Of the country’s six major oil-shipping ports, Es Sider, Ras Lanuf, Zuetina and Hariga are shut. Libya, holder of Africa’s largest proven reserves, pumped 210,000 barrels a day in December, unchanged from the prior month and the lowest since 2011.

“In Libya, we have seen a few hopes being quashed over the past couple of months,” said Ole Hansen, the head of commodity strategy at Saxo Bank A/S in Copenhagen. “It’s a bit like Jerry Maguire saying, ‘Show me the money.’ In other words, is this latest news going to spread to the important east, which is still blocked?”

Brent for February settlement gained as much as 86 cents, the most since Dec. 20, to $108.64 a barrel on ICE Futures Europe in London. The contract traded at $107.98 as of 1:08 p.m. local time.

WTI for February was unchanged at $95.44 a barrel in electronic trading on the New York Mercantile Exchange, rebounding from a drop of as much as 0.3 percent.
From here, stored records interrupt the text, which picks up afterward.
Al 5.064 3.948 15.18
Al 3.843 12.642 15.151
N 1.297 9.726 15.258
Ca 0.11 2.008 15.731
Ca -1.141 10.76 15.739
N 6.682 3.024 15.751
N 5.455 11.733 15.769
N 1.322 15.391 15.838
Li 6.391 0.928 15.914
N 2.528 6.691 15.92
Li 5.158 9.683 15.921
Li 1.769 17.362 15.904
Li 2.992 8.681 15.954
Ca 0.229 7.74 16.386
Ca -0.983 16.394 16.36
Li 4.323 5.749 16.669
Li 6.494 6.81 16.737
N 2.768 12.388 16.689
Li 3.128 14.41 16.685
Li 5.269 15.46 16.718
N 8.173 0.056 16.759
N 4.008 3.703 16.755
Ca 1.633 4.689 16.868
N 6.944 8.815 16.885
Ca 0.426 13.456 16.882
Al 5.615 2.765 17.314
Al 4.37 11.565 17.333
N -0.734 5.722 17.427
N -1.921 14.422 17.359
Li 7.895 3.738 17.501
Ca 2.956 1.652 17.625
Ca 1.754 10.477 17.612
Li 6.681 12.477 17.565
N 5.238 0.868 17.694
N 3.997 9.594 17.774
Al 4.358 17.211 18.137
N 0.647 2.577 18.168
Al 5.559 8.588 18.178
N -0.557 11.315 18.273
N 3.988 15.345 18.31
Ca 1.664 16.107 18.318
Al 0.218 0.662 18.434
Ca 2.829 7.405 18.377
N 5.183 6.676 18.508
Al -1.027 9.475 18.464
N -0.596 17.041 18.66
N 6.293 3.643 18.845
Al 6.8 5.464 18.774
Al 5.589 14.247 18.783
N 0.548 8.33 18.86
N 5.05 12.38 18.864
Al 0.199 6.319 19.057
Al -1.004 15.117 19.095
Ca 4.123 4.534 19.176
N 1.813 5.328 19.19
N 0.664 14.122 19.172
Li 7.906 2.587 19.437
Al 1.635 3.476 19.478
Al 0.464 12.315 19.505
Ca 2.987 13.503 19.512
N 7.636 0.659 19.591
Li 6.705 11.476 19.609
N 6.456 9.271 19.759
Ca 5.46 1.711 20.005
N 3.128 2.545 19.964
Ca 4.185 10.598 20.017
N 1.966 11.393 20.008
Li 2.24 0.807 20.243
N 7.666 6.242 20.235
Li 1.147 9.721 20.19
N 6.536 14.789 20.225
Li -0.738 8.073 20.412
Li 5.687 16.414 20.545
Ca 5.824 7.26 20.745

The US benchmark crude was at a discount of $12.54 a barrel to Brent.

“The restart of Sharara should increase crude-oil output in Libya from about 250,000 barrels a day to about 600,000 barrels a day,” Olivier Jakob, managing director at Zug, Switzerland-based consulting company Petromatrix GmbH, said.

Libya produced an average of 1.55 million barrels a day in 2010; data compiled by Bloomberg show, and had aimed to raise daily output to 2 million barrels via increased exploration.

The country exported 249 million barrels of oil, equivalent to 1.05 million barrels a day, from January to November 2013, according to state-run National Oil Corp. Only Zuetina and Mellitah are now operating among Libya’s six major ports.